[Opening EXCERPT section]
Postby IPC » Fri Sep 23, 2005 10:21 am

How to Neutralize IRI Filtering

Sam Ghandchi

http://www.ghandchi.com/424-filtershekan-plus.htm

Three years ago in March 2002, I wrote an article about using proxy servers to read the Internet content that are filtered
http://www.ghandchi.com/119-Proxy.htm

At the time, only a few political sites were censored by Islamic Republic of Iran (IRI) using filtering, and the regime did not acknowledge that it was doing it. Still the Internet was not that important for the regime and IRI was busy shutting down the newspapers.

And those who were technically doing the work of IRI's filtering, and were seemingly the builders of the Internet in parts of Iran, when I confronted them on a Usenet newsgroup, and asked them directly about their filtering, they answered that they were filtering the porn sites, which showed that they were involved in the work of filtering in Iran. I told them that an Internet user like a family can decide the kind of content they like for themselves or their children and filter their accessed content accordingly, but the regime cannot decide this for all companies and the people of Iran.

In the meantime, I noted a couple of political sites that I had heard were filtered in the Internet access of school networks in Iran at the time, schools that these people were involved with, and they answered that those are the terrorists, and I then asked them if those people were doing terrorist activities on their Internet site, and asked what guarantees that they will not do the same censorship about others tomorrow.

They became silent and did not answer and it has been years that they are not saying how much they were part of this censorship in Iran and did the technical work of filtering for IRI, today that not only very moderate political sites are not tolerated by IRI, but even the most important discussions of documentaries and science and history sites are censored in Iran.

I hope one day these people to come forward and tell the world how this Evin prison of the Internet was built in IRI. This is not a personal matter and the same way that the likes of Oppenheimer after world War II acknowledged their mistake, these people also owe this to the Iranian people.

This is how our people are being deprived of access to knowledge and thought, and these people do not say that they had used their knowledge of computers and the Internet to serve IRI this way and still do. Yes, the mollahs are not the ones making the filters, but it is the computer experts, when some of them, are still thinking that they are helping the Iranian people with their knowledge, when they do this wicked job of filtering for money, and such a pity that if fifty years ago the scientists who made the atomic bomb, were ashamed of their work for years,whereas today some people who at first wanted the spread of knowledge and the Internet in Iran, have changed and have become the makers of the prison fence of Internet filtering around Iran.
[Closing EXCERPT section]
WHAT TO DO:
Please answer these short questions from the post on IRI filtering:
(a) In what month and year did the writer produce an article about using proxy servers?
(b) Where did the writer confront those doing the technical work of the filtering?
(c) Who is named as having acknowledged their mistake after World War II?
[Opening INFORMATION PROVIDED section]
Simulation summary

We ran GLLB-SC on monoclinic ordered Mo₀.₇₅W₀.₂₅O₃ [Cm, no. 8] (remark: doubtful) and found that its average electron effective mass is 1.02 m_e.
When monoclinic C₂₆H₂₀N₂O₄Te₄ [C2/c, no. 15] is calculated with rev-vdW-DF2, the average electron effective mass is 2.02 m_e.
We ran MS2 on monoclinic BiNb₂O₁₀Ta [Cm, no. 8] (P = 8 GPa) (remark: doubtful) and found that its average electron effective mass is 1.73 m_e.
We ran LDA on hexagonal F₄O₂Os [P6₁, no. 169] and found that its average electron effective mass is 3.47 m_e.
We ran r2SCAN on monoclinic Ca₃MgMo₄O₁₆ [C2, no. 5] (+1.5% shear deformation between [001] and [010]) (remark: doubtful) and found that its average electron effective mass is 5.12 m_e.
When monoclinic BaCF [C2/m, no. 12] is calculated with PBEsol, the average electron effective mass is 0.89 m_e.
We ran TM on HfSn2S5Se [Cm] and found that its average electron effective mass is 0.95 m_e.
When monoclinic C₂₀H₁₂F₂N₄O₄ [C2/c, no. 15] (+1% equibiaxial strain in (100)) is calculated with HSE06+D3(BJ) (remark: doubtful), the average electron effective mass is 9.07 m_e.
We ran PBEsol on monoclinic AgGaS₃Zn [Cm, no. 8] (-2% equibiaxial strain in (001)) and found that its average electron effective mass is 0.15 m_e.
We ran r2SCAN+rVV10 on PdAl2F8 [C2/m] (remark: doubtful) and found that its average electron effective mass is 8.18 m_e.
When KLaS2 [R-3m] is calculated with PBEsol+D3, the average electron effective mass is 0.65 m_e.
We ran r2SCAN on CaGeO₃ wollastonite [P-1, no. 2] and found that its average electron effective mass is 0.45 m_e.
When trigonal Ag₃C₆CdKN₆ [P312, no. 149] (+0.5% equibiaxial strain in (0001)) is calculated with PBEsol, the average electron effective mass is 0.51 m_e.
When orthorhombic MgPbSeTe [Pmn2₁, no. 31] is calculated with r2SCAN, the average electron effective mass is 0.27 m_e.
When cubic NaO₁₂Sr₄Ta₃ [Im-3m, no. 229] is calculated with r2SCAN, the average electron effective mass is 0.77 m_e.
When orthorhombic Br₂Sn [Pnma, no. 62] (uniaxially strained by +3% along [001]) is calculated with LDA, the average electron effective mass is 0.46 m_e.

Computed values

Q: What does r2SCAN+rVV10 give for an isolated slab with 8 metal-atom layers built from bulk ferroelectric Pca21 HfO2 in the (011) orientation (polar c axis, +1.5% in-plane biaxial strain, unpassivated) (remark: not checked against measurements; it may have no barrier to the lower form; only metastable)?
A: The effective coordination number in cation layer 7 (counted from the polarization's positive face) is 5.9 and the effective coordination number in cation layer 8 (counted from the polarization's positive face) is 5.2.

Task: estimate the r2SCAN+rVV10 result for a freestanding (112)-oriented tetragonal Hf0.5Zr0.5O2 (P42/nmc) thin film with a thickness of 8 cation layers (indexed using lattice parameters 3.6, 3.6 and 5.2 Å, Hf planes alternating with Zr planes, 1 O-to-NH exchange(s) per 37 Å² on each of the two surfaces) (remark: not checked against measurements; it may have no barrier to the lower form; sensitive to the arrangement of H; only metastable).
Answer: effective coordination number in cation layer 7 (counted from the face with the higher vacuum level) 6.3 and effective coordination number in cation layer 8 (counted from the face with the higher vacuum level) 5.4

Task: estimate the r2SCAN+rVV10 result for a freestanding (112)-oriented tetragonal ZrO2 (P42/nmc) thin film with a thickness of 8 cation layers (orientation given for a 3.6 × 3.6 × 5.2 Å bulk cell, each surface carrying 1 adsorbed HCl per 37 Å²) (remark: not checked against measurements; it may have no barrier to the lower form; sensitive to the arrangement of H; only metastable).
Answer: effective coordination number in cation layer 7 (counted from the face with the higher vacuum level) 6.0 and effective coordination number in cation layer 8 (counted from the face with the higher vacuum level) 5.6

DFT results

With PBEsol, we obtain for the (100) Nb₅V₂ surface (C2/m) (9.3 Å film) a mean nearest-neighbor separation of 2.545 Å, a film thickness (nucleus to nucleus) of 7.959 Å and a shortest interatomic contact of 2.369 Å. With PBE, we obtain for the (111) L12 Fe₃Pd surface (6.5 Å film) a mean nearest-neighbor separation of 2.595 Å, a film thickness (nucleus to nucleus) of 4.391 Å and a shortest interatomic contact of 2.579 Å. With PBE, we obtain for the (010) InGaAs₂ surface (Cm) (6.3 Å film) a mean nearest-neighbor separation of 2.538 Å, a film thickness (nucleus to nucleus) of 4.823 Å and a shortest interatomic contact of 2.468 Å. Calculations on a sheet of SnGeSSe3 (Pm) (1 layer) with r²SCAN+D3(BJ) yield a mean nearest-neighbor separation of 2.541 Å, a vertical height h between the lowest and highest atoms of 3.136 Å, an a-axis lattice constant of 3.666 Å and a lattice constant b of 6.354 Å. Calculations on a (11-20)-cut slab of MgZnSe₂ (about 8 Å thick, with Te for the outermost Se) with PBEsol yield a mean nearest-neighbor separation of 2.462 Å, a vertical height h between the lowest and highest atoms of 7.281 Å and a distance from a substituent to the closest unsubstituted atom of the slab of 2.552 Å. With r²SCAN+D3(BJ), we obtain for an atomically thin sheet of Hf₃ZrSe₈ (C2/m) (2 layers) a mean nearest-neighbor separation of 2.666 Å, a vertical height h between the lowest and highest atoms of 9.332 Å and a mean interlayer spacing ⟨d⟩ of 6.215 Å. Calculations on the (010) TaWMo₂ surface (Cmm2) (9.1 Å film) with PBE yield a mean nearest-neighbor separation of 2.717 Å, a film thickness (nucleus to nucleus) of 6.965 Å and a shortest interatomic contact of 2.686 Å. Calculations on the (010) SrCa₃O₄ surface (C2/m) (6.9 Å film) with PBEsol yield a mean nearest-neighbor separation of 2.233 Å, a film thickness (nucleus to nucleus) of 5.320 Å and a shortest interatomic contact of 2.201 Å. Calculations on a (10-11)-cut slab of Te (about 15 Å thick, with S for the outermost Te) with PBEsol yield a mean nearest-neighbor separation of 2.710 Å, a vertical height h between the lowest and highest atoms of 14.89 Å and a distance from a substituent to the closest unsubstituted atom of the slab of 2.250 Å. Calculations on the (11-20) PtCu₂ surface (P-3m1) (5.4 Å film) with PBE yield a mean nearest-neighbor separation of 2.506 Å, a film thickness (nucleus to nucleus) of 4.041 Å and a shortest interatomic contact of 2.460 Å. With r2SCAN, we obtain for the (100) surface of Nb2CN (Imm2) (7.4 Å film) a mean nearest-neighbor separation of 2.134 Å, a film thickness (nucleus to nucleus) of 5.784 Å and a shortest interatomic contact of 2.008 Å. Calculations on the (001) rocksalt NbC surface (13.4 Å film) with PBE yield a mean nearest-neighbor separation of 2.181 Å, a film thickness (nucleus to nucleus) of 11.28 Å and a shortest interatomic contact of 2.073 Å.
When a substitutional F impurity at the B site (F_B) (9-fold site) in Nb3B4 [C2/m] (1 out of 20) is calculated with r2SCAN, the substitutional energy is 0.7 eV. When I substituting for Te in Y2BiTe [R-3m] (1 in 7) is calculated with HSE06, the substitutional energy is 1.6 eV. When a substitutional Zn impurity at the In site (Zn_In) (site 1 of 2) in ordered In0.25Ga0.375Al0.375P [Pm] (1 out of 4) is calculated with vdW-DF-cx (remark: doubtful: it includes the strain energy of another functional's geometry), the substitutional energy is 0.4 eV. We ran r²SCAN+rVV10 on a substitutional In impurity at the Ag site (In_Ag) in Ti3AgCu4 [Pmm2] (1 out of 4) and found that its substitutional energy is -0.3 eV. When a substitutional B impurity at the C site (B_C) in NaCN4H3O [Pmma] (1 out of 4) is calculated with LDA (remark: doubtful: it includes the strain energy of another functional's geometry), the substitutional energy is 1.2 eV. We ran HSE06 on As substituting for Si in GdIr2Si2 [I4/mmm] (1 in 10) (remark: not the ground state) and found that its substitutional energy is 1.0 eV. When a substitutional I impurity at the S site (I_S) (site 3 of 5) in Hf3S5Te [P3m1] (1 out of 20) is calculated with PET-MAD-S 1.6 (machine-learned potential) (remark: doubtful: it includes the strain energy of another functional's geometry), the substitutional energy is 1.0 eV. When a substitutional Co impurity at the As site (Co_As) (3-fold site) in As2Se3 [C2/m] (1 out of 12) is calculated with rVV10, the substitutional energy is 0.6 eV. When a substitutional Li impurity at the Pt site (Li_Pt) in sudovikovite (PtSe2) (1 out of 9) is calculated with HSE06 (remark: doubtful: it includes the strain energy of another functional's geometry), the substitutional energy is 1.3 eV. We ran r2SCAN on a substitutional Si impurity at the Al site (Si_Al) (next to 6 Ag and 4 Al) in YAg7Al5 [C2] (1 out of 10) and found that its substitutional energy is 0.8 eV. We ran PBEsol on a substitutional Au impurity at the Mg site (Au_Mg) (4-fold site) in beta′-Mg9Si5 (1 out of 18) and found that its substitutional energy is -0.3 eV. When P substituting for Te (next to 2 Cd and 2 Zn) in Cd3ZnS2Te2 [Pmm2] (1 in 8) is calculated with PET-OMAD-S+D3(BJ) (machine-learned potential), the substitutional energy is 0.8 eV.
[Closing INFORMATION PROVIDED section]
EXERCISE RESULT:
(a) March 2002
(b) On a Usenet newsgroup
(c) The likes of Oppenheimer